WHAT THIS TASK INVOLVES:
For this exercise, set down all the records exactly as given.

DATA:
Content starts

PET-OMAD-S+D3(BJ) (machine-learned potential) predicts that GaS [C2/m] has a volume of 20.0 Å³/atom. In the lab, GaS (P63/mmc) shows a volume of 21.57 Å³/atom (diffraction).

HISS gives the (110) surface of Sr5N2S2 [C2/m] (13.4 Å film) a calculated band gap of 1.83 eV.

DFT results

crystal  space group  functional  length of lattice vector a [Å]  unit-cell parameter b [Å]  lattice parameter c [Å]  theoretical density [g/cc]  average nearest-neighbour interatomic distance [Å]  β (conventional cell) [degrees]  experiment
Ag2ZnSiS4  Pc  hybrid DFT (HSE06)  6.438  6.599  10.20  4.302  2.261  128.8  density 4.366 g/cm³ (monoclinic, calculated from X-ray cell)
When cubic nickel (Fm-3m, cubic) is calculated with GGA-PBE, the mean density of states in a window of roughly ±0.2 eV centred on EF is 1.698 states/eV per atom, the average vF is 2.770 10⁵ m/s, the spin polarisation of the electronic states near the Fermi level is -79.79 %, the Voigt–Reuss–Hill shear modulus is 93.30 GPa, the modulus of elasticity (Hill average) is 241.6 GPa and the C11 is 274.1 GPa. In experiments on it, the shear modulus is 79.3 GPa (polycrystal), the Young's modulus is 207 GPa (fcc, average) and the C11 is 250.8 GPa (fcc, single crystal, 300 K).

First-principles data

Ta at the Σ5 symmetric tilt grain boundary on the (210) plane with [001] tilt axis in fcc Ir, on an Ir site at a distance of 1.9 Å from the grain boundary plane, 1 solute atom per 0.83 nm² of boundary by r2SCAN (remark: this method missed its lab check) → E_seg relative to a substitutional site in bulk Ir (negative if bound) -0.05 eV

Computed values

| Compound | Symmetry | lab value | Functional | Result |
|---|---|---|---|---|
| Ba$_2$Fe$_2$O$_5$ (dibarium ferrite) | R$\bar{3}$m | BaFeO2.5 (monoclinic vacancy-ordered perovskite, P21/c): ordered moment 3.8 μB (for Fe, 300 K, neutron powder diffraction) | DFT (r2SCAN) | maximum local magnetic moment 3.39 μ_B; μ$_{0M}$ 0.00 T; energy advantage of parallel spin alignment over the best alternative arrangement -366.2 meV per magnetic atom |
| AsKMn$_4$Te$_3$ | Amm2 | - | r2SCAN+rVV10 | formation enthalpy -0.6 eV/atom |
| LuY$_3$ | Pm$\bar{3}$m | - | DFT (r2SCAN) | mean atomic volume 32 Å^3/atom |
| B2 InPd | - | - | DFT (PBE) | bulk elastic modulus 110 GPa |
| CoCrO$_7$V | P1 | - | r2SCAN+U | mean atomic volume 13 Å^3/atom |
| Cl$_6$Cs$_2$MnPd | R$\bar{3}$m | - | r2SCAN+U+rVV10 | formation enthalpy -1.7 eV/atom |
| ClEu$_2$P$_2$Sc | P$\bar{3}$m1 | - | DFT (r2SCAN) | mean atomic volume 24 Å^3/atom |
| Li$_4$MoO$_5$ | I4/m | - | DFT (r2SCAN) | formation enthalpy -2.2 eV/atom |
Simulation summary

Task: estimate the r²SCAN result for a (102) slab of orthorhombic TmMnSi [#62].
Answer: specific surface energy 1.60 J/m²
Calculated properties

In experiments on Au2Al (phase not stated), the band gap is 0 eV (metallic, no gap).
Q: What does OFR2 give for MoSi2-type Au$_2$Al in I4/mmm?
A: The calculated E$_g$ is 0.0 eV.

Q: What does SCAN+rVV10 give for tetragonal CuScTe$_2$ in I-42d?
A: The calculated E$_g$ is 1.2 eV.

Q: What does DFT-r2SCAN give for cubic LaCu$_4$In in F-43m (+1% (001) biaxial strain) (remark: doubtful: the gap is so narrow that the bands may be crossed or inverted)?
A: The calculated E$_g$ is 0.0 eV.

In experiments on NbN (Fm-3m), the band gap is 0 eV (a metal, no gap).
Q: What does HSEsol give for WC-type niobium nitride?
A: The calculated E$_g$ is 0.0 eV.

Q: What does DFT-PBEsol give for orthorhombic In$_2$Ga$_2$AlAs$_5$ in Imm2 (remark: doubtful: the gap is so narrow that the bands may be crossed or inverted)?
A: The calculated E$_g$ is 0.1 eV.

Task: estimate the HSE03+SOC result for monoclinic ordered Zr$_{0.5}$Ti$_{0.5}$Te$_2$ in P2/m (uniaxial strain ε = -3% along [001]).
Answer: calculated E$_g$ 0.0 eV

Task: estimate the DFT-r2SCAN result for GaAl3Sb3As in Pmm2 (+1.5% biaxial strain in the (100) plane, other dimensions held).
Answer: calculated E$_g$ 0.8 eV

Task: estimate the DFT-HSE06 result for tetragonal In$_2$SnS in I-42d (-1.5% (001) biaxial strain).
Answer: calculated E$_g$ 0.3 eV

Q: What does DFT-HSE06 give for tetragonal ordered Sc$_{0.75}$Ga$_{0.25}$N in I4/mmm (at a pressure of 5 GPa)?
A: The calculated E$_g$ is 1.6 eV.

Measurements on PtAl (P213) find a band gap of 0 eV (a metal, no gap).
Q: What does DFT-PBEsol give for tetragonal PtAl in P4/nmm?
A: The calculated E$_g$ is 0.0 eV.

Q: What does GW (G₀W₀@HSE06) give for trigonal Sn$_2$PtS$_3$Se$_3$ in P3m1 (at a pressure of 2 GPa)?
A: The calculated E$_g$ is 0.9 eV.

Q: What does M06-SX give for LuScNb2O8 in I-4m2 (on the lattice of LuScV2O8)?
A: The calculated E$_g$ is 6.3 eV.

Content ends

REPLY:
PET-OMAD-S+D3(BJ) (machine-learned potential) predicts that GaS [C2/m] has a volume of 20.0 Å³/atom. In the lab, GaS (P63/mmc) shows a volume of 21.57 Å³/atom (diffraction).

HISS gives the (110) surface of Sr5N2S2 [C2/m] (13.4 Å film) a calculated band gap of 1.83 eV.

DFT results

crystal  space group  functional  length of lattice vector a [Å]  unit-cell parameter b [Å]  lattice parameter c [Å]  theoretical density [g/cc]  average nearest-neighbour interatomic distance [Å]  β (conventional cell) [degrees]  experiment
Ag2ZnSiS4  Pc  hybrid DFT (HSE06)  6.438  6.599  10.20  4.302  2.261  128.8  density 4.366 g/cm³ (monoclinic, calculated from X-ray cell)
When cubic nickel (Fm-3m, cubic) is calculated with GGA-PBE, the mean density of states in a window of roughly ±0.2 eV centred on EF is 1.698 states/eV per atom, the average vF is 2.770 10⁵ m/s, the spin polarisation of the electronic states near the Fermi level is -79.79 %, the Voigt–Reuss–Hill shear modulus is 93.30 GPa, the modulus of elasticity (Hill average) is 241.6 GPa and the C11 is 274.1 GPa. In experiments on it, the shear modulus is 79.3 GPa (polycrystal), the Young's modulus is 207 GPa (fcc, average) and the C11 is 250.8 GPa (fcc, single crystal, 300 K).

First-principles data

Ta at the Σ5 symmetric tilt grain boundary on the (210) plane with [001] tilt axis in fcc Ir, on an Ir site at a distance of 1.9 Å from the grain boundary plane, 1 solute atom per 0.83 nm² of boundary by r2SCAN (remark: this method missed its lab check) → E_seg relative to a substitutional site in bulk Ir (negative if bound) -0.05 eV

Computed values

| Compound | Symmetry | lab value | Functional | Result |
|---|---|---|---|---|
| Ba$_2$Fe$_2$O$_5$ (dibarium ferrite) | R$\bar{3}$m | BaFeO2.5 (monoclinic vacancy-ordered perovskite, P21/c): ordered moment 3.8 μB (for Fe, 300 K, neutron powder diffraction) | DFT (r2SCAN) | maximum local magnetic moment 3.39 μ_B; μ$_{0M}$ 0.00 T; energy advantage of parallel spin alignment over the best alternative arrangement -366.2 meV per magnetic atom |
| AsKMn$_4$Te$_3$ | Amm2 | - | r2SCAN+rVV10 | formation enthalpy -0.6 eV/atom |
| LuY$_3$ | Pm$\bar{3}$m | - | DFT (r2SCAN) | mean atomic volume 32 Å^3/atom |
| B2 InPd | - | - | DFT (PBE) | bulk elastic modulus 110 GPa |
| CoCrO$_7$V | P1 | - | r2SCAN+U | mean atomic volume 13 Å^3/atom |
| Cl$_6$Cs$_2$MnPd | R$\bar{3}$m | - | r2SCAN+U+rVV10 | formation enthalpy -1.7 eV/atom |
| ClEu$_2$P$_2$Sc | P$\bar{3}$m1 | - | DFT (r2SCAN) | mean atomic volume 24 Å^3/atom |
| Li$_4$MoO$_5$ | I4/m | - | DFT (r2SCAN) | formation enthalpy -2.2 eV/atom |
Simulation summary

Task: estimate the r²SCAN result for a (102) slab of orthorhombic TmMnSi [#62].
Answer: specific surface energy 1.60 J/m²
Calculated properties

In experiments on Au2Al (phase not stated), the band gap is 0 eV (metallic, no gap).
Q: What does OFR2 give for MoSi2-type Au$_2$Al in I4/mmm?
A: The calculated E$_g$ is 0.0 eV.

Q: What does SCAN+rVV10 give for tetragonal CuScTe$_2$ in I-42d?
A: The calculated E$_g$ is 1.2 eV.

Q: What does DFT-r2SCAN give for cubic LaCu$_4$In in F-43m (+1% (001) biaxial strain) (remark: doubtful: the gap is so narrow that the bands may be crossed or inverted)?
A: The calculated E$_g$ is 0.0 eV.

In experiments on NbN (Fm-3m), the band gap is 0 eV (a metal, no gap).
Q: What does HSEsol give for WC-type niobium nitride?
A: The calculated E$_g$ is 0.0 eV.

Q: What does DFT-PBEsol give for orthorhombic In$_2$Ga$_2$AlAs$_5$ in Imm2 (remark: doubtful: the gap is so narrow that the bands may be crossed or inverted)?
A: The calculated E$_g$ is 0.1 eV.

Task: estimate the HSE03+SOC result for monoclinic ordered Zr$_{0.5}$Ti$_{0.5}$Te$_2$ in P2/m (uniaxial strain ε = -3% along [001]).
Answer: calculated E$_g$ 0.0 eV

Task: estimate the DFT-r2SCAN result for GaAl3Sb3As in Pmm2 (+1.5% biaxial strain in the (100) plane, other dimensions held).
Answer: calculated E$_g$ 0.8 eV

Task: estimate the DFT-HSE06 result for tetragonal In$_2$SnS in I-42d (-1.5% (001) biaxial strain).
Answer: calculated E$_g$ 0.3 eV

Q: What does DFT-HSE06 give for tetragonal ordered Sc$_{0.75}$Ga$_{0.25}$N in I4/mmm (at a pressure of 5 GPa)?
A: The calculated E$_g$ is 1.6 eV.

Measurements on PtAl (P213) find a band gap of 0 eV (a metal, no gap).
Q: What does DFT-PBEsol give for tetragonal PtAl in P4/nmm?
A: The calculated E$_g$ is 0.0 eV.

Q: What does GW (G₀W₀@HSE06) give for trigonal Sn$_2$PtS$_3$Se$_3$ in P3m1 (at a pressure of 2 GPa)?
A: The calculated E$_g$ is 0.9 eV.

Q: What does M06-SX give for LuScNb2O8 in I-4m2 (on the lattice of LuScV2O8)?
A: The calculated E$_g$ is 6.3 eV.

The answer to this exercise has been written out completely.